While it may seem like merely a minor inconvenience to drink out of a mushy paper straw or sippy-cup lid, bans on straws have become the trendiest piece of legislation in the United States. Virtue-signaling lefties rejoice in what they consider to be “planet-saving” bans on useful items that children and disabled people need daily. The bans are not based at all on science and facts about ocean pollution but entirely reliant on activist emotion intent on making people think the world is on the verge of ending.

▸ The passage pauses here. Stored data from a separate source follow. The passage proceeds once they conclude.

According to ML-r2SCAN+rVV10, P4/mmm NbIr(101)/R3c LiTaO3(11-20) has a shortest distance across of 2.00 Å.
According to ML-r2SCAN+rVV10, R-3 ZnPdF6(01-12)/Pnnm InS(010) has a shortest distance across of 2.07 Å.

Estimates, from a fitted model

Columns: ML-estimated Poisson's ratio; ML-estimated thermal conductivity κ [W/(cm K)]
BaFe2As1.55P0.45: 0.25 0.025
Al2BaO7Yb2 (#139): 0.25 0.040
Ir2N2O (#36): 0.31 0.25
Ti0.85Ce0.15O2: 0.31 0.034
Cr6DySi6 (#191): 0.17 0.057
Sn4Tl: 0.40 0.26
LiO8W3Yb: 0.30 0.044
BaGa2O7Sm2: 0.27 0.026
Ti0.5Nb0.5C (Fm-3m): 0.20 0.42
HfNbCN: 0.22 0.37
Ba0.92Ni4Sb10.31Sn1.69: 0.26 0.11
Ge0.92Sn0.08Sb2Te4: 0.25 0.0070
Gd3Cr5S12: 0.26 0.018
OW2: 0.34 0.18
Ba0.92Ni4Sb9.3Sn2.7: 0.27 0.13
BCuN4Zr4: 0.26 0.18
SrCr2: 0.29 0.047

La2In2O7 (space group P21) by ML-r²SCAN (remark: without LO-TO splitting) → highest-frequency Γ mode without LO–TO splitting 745 cm-1
Ti2Sr2AlN3 (space group P6_3/mmc, no. 194), neutral Al vacancy defect (Vac_Al), Al-rich by ML-r²SCAN → formation enthalpy 1.57 eV
Zn2TeS (space group Cm), Al on Zn's site by ML-HSE (remark: further charges may be stable) → (1+/0) thermodynamic transition level above the valence band edge 2.10 eV
C2/m Ga2O3(100) on F-43m ZnS(110) by ML-r2SCAN+rVV10 with HSE06 band edges → valence band step from ZnS to Ga2O3 -1.61 eV
amorphous Si51K36P8B5 oxide by ML-r2SCAN with HSE06's shift (remark: a learned potential made the glass; this method failed a lab check) → predicted Tauc optical gap 6.25 eV
MgS0.125Se0.625Te0.25/Zn0.5Cd0.5Se on InP(110) by ML-HSE06 with spin–orbit coupling (remark: this method failed a lab check) → valence band step from Zn0.5Cd0.5Se to MgS0.125Se0.625Te0.25 -0.18 eV
In6Ga (space group C2/m, no. 12) by ML-r²SCAN → heat of formation 0.04 eV/atom
Al10Zn7SnBi8O34 (space group Cc, no. 9) by ML-r²SCAN → high-frequency dielectric constant ε∞ (r2SCAN) 4.87
Ga3SeTe2 (space group C2/m, no. 12) by ML-HSE06+D3 → predicted energy band gap 1.54 eV
CsNp2O7 (space group Pm, no. 6), (010)-oriented surface by ML-r²SCAN → r²SCAN ΔE_ads(H) -1.40 eV
glassy Bi0.83B0.11Si0.06O1.53 by ML-r2SCAN+rVV10 (remark: a learned potential made the glass) → Young modulus 43.5 GPa
LaScO3/Y0.5Bi0.5ScO3 on SrHfO3(001) by an ML model of a dielectric-dependent hybrid with spin–orbit coupling (remark: this method failed a lab check) → conduction band step from LaScO3 to Y0.5Bi0.5ScO3 -1.23 eV
Cu2CdGeSe2S2 (space group Fmm2, no. 42), In on the Cd site (In_Cd) by ML-r2SCAN with HSE06 band edges (remark: further charges may be stable) → (1+/0) thermodynamic transition level above the valence band edge 1.22 eV
Cu3Mg16O19 (space group P1, no. 1), (010)-oriented surface, from the bulk band edges by ML-HSE → VBM depth below vacuum 5.23 eV
Ca3Fe2O7 (space group P2_1, no. 4), neutral O vacancy defect (Vac_O), O-rich by ML-r²SCAN → formation enthalpy 1.06 eV
LaIrF7 (space group P21/c) by ML-r²SCAN → conduction-band effective mass 31 mₑ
Surrogate-model predictions for possibly hypothetical materials

## AgLiCdSiTe4 (I-4), (105) face, from the bulk band edges
ML-HSE06 results
electron affinity χ: 3.91 eV

## Li4Fe2O5 (P2_1/c), (10-2) face, from the bulk band edges
ML-r²SCAN+U results
electron affinity χ: 2.56 eV

## Bi3AsTe3 (P2_1/m), (101) face, from the bulk band edges
ML-r²SCAN+rVV10 results
electron affinity χ: 4.50 eV

## Rb3Sb (Fm-3m), (110) surface, from the bulk band edges
ML-HSE06 results
electron affinity χ: 1.47 eV

## Sr3PbBr6Cl2 (P3), (0001) surface, from the bulk band edges
ML-r²SCAN+rVV10 results
electron affinity χ: 2.97 eV

## malayaite (CaSnSiO5), (100) face, from the bulk band edges
ML-HSE06 results
electron affinity χ: 2.64 eV

## NaGaF4 (Pnma), (001) surface, from the bulk band edges
ML-r2SCAN results
electron affinity χ: 3.44 eV

## Zn3CdTe4 (I-42m), (101) face, from the bulk band edges
ML-r²SCAN+rVV10 results
electron affinity χ: 3.88 eV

Straws account for a nearly immeasurable amount of refuse in the ocean, yet laws are being changed at the whim of a widely shared conspiracy that they pose a significant risk to the planet despite significant evidence to the contrary. Last week, Democratic California Sen. Kamala Harris said she would enact a federal ban on plastic drinking straws if she were elected president in 2020, despite also saying paper straws are barely useable. Cities across the United States, such as Washington, D.C., Seattle, and the entire state of California, have mandated that businesses no longer provide plastic straws to their customers.

Let’s look at some of the most blatant facts that debunk the idea that giving up an incredibly convenient, useful, and frankly necessary household item will contribute to any “planet saving” whatsoever.

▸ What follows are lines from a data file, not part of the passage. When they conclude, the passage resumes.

ML-r2SCAN+rVV10 predicts that monolayer zirconium triselenide in contact with purple plague (111) has a unrelaxed work of separation of 1.47 J/m².
ML-r2SCAN+rVV10 gives monoclinic C₅Hg₆N₄OS (C2/c, No. 15) a predicted band gap of 1.27 eV.
ML-r2SCAN+rVV10 with HSE06 band edges predicts that a cubic magnesium aluminate (100)/orthorhombic Na₂PtO₂ (010) stack, lattice match 2 has a valence offset (film less substrate) of -3.15 eV.
ML-r2SCAN+rVV10 with HSE06 band edges gives P63/mmc LiNbO2(0001) on I4/mmm KrF2(101) a valence offset (film less substrate) of 3.31 eV.
ML-r2SCAN+D4 predicts that the (314) surface of Na2ZnGeS4 (I-4) has an ionization energy of 5.67 eV.
ML-r2SCAN with HSE06 band edges gives a film of Zr₃Co on germanium (111) (remark: this method failed a lab check) an electron barrier of 0.45 eV.
ML-r2SCAN with hybrid band edges predicts that the Be₀.₉Ta₀.₁O₁.₁₅/gallium antimonide interface (remark: a learned potential made the glass; this method failed a lab check) has an electron barrier of 2.94 eV.
ML-r2SCAN meta-GGA gives Ca2PdAu3Ga4 (P-4m2) a bulk modulus of 88 GPa.
ML-r2SCAN meta-GGA gives amorphous (Al₂O₃)₀.₃₃₁(La₂O₃)₀.₂₈₂(SiO₂)₀.₃₂₃(TiO₂)₀.₀₆₅ (remark: a learned potential made the glass) a formation energy of -3.34 eV/atom.
ML-HSE06 + spin-orbit coupling gives the indium phosphide–In₀.₆₈₇₅Al₀.₃₁₂₅As₀.₅P₀.₅ heterointerface on a (001) InP substrate (remark: this method failed a lab check) a hole barrier from the first layer into the second of -0.10 eV.
ML-r2SCAN+rVV10 gives monolayer bismuth oxybromide in contact with niobium (100) a unrelaxed work of separation of 0.91 J/m².
ML-r2SCAN+rVV10 with HSE06 band edges predicts that lanthanum phosphate (010) covered by silver (111) has an electron barrier of 3.60 eV.
ML-r2SCAN+rVV10 gives a (112̄0)-oriented surface of hexagonal indium monophosphide (P6₃mc, No. 186) (from the bulk band edges) an ionization energy of 5.35 eV.
ML-r2SCAN+rVV10 gives orthorhombic Ba₂NiZrS₅ (Cmc2₁, No. 36) a predicted band gap of 0.31 eV.
ML-r2SCAN+rVV10 and HSE06 gives orthorhombic RbFeSe₂ (Immm, No. 71) a static dielectric constant of 8.3.
ML-r2SCAN meta-GGA gives a (101̄4)-oriented surface of rhombohedral NaTmO₂ (R3̄m, No. 166) (remark: 4f levels left out) an ionization energy of 4.66 eV.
ML-DFT (r2SCAN) predicts that a neutral Va(Au) center in Au4Re (space group Pnma, orthorhombic) (under gold-rich conditions) has a ΔEf of 0.55 eV.
ML-r2SCAN+rVV10 gives a neutral Va(Sn) center in tin diselenide (space group Ibam, orthorhombic) (under tin-rich conditions) a ΔEf of 2.71 eV.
At the ML-r2SCAN level, BePd in contact with InP (001) shows an interfacial energy γ of 0.76 J/m^2.
At the ML-r2SCAN level, the (211) surface of MnAl2Fe5B4 in P4/mbm shows a specific surface energy of 2.41 J/m^2.
At the ML-r2SCAN with HSE06's shift level, amorphous Bi-As-Se (31 at.% As and 25 at.% Se, balance Bi) (remark: a learned potential made the glass; this method failed a lab check) shows an estimated Tauc gap of 0.77 eV.
According to ML-r2SCAN+rVV10 with HSE06 band edges, TmAu (110) [Pm-3m]/CuAlO2 (01-12) [R-3m] (remark: this method failed a lab check; 4f levels left out) has an n-SBH of 1.14 eV.
At the ML-r2SCAN+rVV10 level, Bi3Zn11Ge4Sb2Te10 in P2/m shows a formation enthalpy of -0.27 eV per atom.
At the ML-HSE06 level, ZnSrH2O2F2 in P-1 shows an estimated band gap Eg of 5.76 eV.
At the ML-r2SCAN level, GaAg on amorphous ZrO2 (remark: a learned potential made the glass) shows an ideal work of separation with unrelaxed surfaces of 0.64 J/m^2.
At the ML-PBEsol level, Ta3C2 in Pnma shows a shear modulus G of 166 GPa.
According to ML-r2SCAN, ScVSi in Pnma has an ωp of 1.49 eV.
According to ML-r2SCAN with hybrid band edges, a 4H-SiC channel with an amorphous Be0.6Mg0.4O0.73N0.18 dielectric (remark: a learned potential made the glass; this method failed a lab check) has a conduction band offset (Be0.6Mg0.4O0.73N0.18 relative to 4H-SiC) of 0.62 eV.
According to ML-r2SCAN with HSE06 band edges, an interstitial H atom (H_i) in zinc metasilicate in R3c (remark: further charges may be stable) has a (+/0) charge transition level above the VBM of 4.87 eV.
According to ML-r2SCAN, amorphous S-Si (28 at.% Si, balance S) (remark: a learned potential made the glass) has a static dielectric constant of 4.57.
According to ML-r2SCAN, crystalline ReZr on amorphous HfO2 with 4.5 O/nm² between them (remark: a learned potential made the glass) has an ideal work of separation with unrelaxed surfaces of 3.82 J/m^2.
According to ML-r2SCAN, Ta7Rh24Pt9 in P-6m2 has an estimated band gap Eg of 0.00 eV.
According to ML-r2SCAN+U and HSE06, WCoLaRbO6 in P21 has a high-frequency dielectric constant of 4.24.
At the ML-r2SCAN level, crystalline AgRu on amorphous Al2O3 with 4.5 O/nm² between them (remark: a learned potential made the glass; this method failed a lab check) shows a metal gate effective work function of 5.53 eV.
According to ML-r2SCAN with HSE06 band edges, ErAu in contact with AlGaN2 (10-10) (remark: this method failed a lab check; 4f levels left out) has an n-SBH of 1.66 eV.
At the ML-r2SCAN level, Mg2Ag2SeO6 in Pmn21 shows a CBM effective mass of 0.44 mₑ.
At the ML-r2SCAN on a learned potential's paths level, interstitial Se diffusion in Be7CdSe8 in F-43m (path: the easiest) shows a migration barrier Em of 0.26 eV.
At the ML-r2SCAN level, HfZnN in P4/nmm shows a bulk modulus B0 of 162 GPa.
At the ML-r2SCAN level, BiAuLi2 in Cmcm shows an optical dielectric constant calculated with r2SCAN of 21.4.
According to ML-r2SCAN, LiNaSb2H4O8 in Pna21 has a CBM effective mass of 0.48 mₑ.
At the ML-r2SCAN level, amorphous SiSrON (30.4 at.% Si, 5.8 at.% Sr, 58 at.% O and 5.7 at.% N) (remark: a learned potential made the glass) shows an estimated band gap including tail states of 3.79 eV.
According to ML-HSE06+SOC, the junction between Al0.75Ga0.25As0.5625Sb0.4375 and InGaAs (In content 68.75%), strained to InP (001) (remark: this method failed a lab check) has a CBO (In0.6875Ga0.3125As relative to Al0.75Ga0.25As0.5625Sb0.4375) of -1.07 eV.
Li2NpPuS4 (space group P2/m), (10-1) surface, from the bulk band edges | ML-r²SCAN | ionization potential 4.02 eV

{"formula": "K2Mg3S4", "sg": "Fddd, orthorhombic", "case": "(001) slab, from the bulk band edges", "xc": "ML-HSE06 hybrid DFT", "ionization potential [eV]": 5.1}
{"formula": "Pd(100)–single-layer arsenene interface", "xc": "ML-r2SCAN+rVV10", "unrelaxed work of separation [J/m²]": 2.2}
{"formula": "Hf3WC4", "sg": "R-3m, rhombohedral", "xc": "ML-r2SCAN meta-GGA", "shear modulus [GPa]": 212}
{"formula": "amorphous Sb28As19Se53", "xc": "ML-r2SCAN+rVV10", "remark": "a learned potential made the glass", "formation energy [eV/atom]": -0.1}
{"formula": "InGa3N4", "sg": "Cm, monoclinic", "case": "Ag on the Ga site", "xc": "an ML model of the study of a defect (r2SCAN, against HSE06's band edges)", "remark": "further charges may be stable", "defect's formation energy in mid-gap, under the growth that favours it [eV]": 4.9}
{"formula": "Ni12Si3Sb", "sg": "Im-3m, cubic", "case": "(211) slab", "xc": "ML-r2SCAN meta-GGA", "work function [eV]": 4.7}
{"formula": "a-Si-Y-Sc-O-N (cation ratio Si:Y:Sc = 54:26:20, N/(N+O) = 0.29)", "xc": "ML-r2SCAN meta-GGA", "remark": "a learned potential made the glass", "formation energy [eV/atom]": -2.7}
{"formula": "SrAuZn3", "sg": "Cmcm, orthorhombic", "case": "(001) slab", "xc": "ML-r2SCAN meta-GGA", "surface energy [J/m²]": 0.9}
## RbZn(HSeO3)2F (P2/c)
ML-r2SCAN results
vibrational Helmholtz free energy at 50 K: 96.3 meV per atom

## Ge₄H₁₄MnCl₈O₆ (#2)
ML-r²SCAN+rVV10 results
vibrational Helmholtz free energy at 50 K: 148.6 meV per atom

## SiN2 (Pa-3)
ML-r2SCAN results
vibrational Helmholtz free energy at 50 K: 124.6 meV per atom

## SrCa₂O₃ (#164)
ML-r²SCAN+rVV10 results
vibrational Helmholtz free energy at 50 K: 50.6 meV per atom

## LiSr₃PaN₄ (#52)
ML-r2SCAN results
vibrational Helmholtz free energy at 50 K: 49.2 meV per atom

## NaTbTe2 (R-3m)
ML-r²SCAN+rVV10 results
vibrational Helmholtz free energy at 50 K: 18.1 meV per atom

## CrMoO₃ (#14)
ML-r²SCAN+U results
vibrational Helmholtz free energy at 50 K: 70.3 meV per atom

## Cu₃Al₄SbSe₆ (#146)
ML-r²SCAN+rVV10 results
vibrational Helmholtz free energy at 50 K: 33.7 meV per atom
ML-r2SCAN with HSE06 band edges predicts that Hf2Ni on InAlAs2(001) (remark: this method failed a lab check) has an electron barrier of 0.5 eV. ML-r2SCAN+rVV10 predicts that Rb₂Y₂NpS₆ (C2/m) has a predicted band gap of 1.6 eV. ML-DFT (r2SCAN) predicts that BeMnO₂ (P4₁2₁2) has a bulk modulus of 154 GPa. ML-r2SCAN+rVV10 with HSE06 band edges predicts that Ti₃SiC₂(0001)/hexagonal MoS₂(0001) (remark: this method failed a lab check) has an electron barrier of 0.6 eV. ML-DFT (r2SCAN) gives C16H12N2O4PbS (P-1) a shear modulus of 6 GPa. ML-r2SCAN+rVV10 predicts that a-Ge–Te–Se (16 at.% Ge, 14 at.% Te and 70 at.% Se) (remark: a learned potential made the glass) has a Young's modulus of 14 GPa. ML-DFT (PBEsol) gives Zr10Fe7Si10Ni8Ge4 (Cmmm) a bulk modulus of 185 GPa. ML-HSE06 + SOC predicts that the ZnₓCd₁₋ₓSe (x = 0.8125)/Al₀.₃₇₅Ga₀.₆₂₅As₀.₆₂₅P₀.₃₇₅ interface, (001) orientation, at the in-plane lattice constant of GaAs (remark: this method failed a lab check) has a hole barrier from the first layer into the second of -0.6 eV.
Formula  Space group  System  Theory  Result
monoclinic Pt₆Sb₆Y₂Zr₃  P2₁  -  ML-r2SCAN meta-GGA  mean lattice thermal conductivity with one isotope of each element at 300 K by the Boltzmann equation in r2SCAN 3.9 W/(m K)
rhombohedral Ca₂Li₆O₆Pb  R3̄  temperature: 300 K  ML-r2SCAN meta-GGA  isotopically pure lattice thermal conductivity 2.89 W/(m K)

Plastic Straws Account For Virtually No Ocean Pollution

The United States contributes less than 1 percent of the world’s plastic ocean pollution annually. While a staggering amount of plastic waste does enter the ocean each year, a study in Science journal revealed that 275 million metric tons was dumped into the ocean worldwide by people living 30 miles or less away from the ocean shore across the globe. Of that, the United States contributed less than 1 percent. China and Indonesia were the biggest contributors by an enormous margin.

Plastic straws account for less than 1 percent of the less than 1 percent the United States dumps into the ocean. In fact, even climate activists involved in the study struggled to see any noticeable effects of a nationwide straw ban. “Plastic straws are only a tiny fraction of the problem – less than 1 percent,” said an official involved with the study.

“The risk is that banning straws may confer ‘moral license,’” said Jim Leape, co-director for the Stanford Center for Ocean Solutions. “The crucial challenge is to ensure that these bans are just a first step, offering a natural place to start with ‘low-hanging fruit’ so long as it’s part of a much more fundamental shift away from single-use plastics across the value chains of these companies and our economy.”

Leape, an avowed environmentalist, seemed to readily acknowledge the futile act of removing plastic straws from American life. Note that his goal instead is to increasingly ban more and more products we all use. One wonders where that all might end?

Paper Straws Are not Biodegradable nor Recyclable

Further problems: Paper straws are not actually biodegradable and use significantly more energy to produce than plastic straws. In fact, paper straws don’t degrade all that much faster than their plastic counterparts. So before you congratulate yourself for unwrapping a delightful paper straw at your favorite coffee house, consider the actual environmental effects.

Paper straws aren’t recyclable. Plastic products that encounter food are recyclable, but paper products, which absorb food and waste, are not. Once tainted with food or drink, a paper product must be routed to landfill.

Yet despite these extremely easy-to-research facts, presidential candidates and lawmakers across the country have vowed to make these types of bans priorities — and it’s been effective. That’s what’s really scary. These laws are based on nothing other than virtue signaling, a hope to control consumption in the United States, and a desire to ban more and more things we all use.

Your plastic straws are not hurting the environment, but the laws against them are irrevocably hurting our freedom.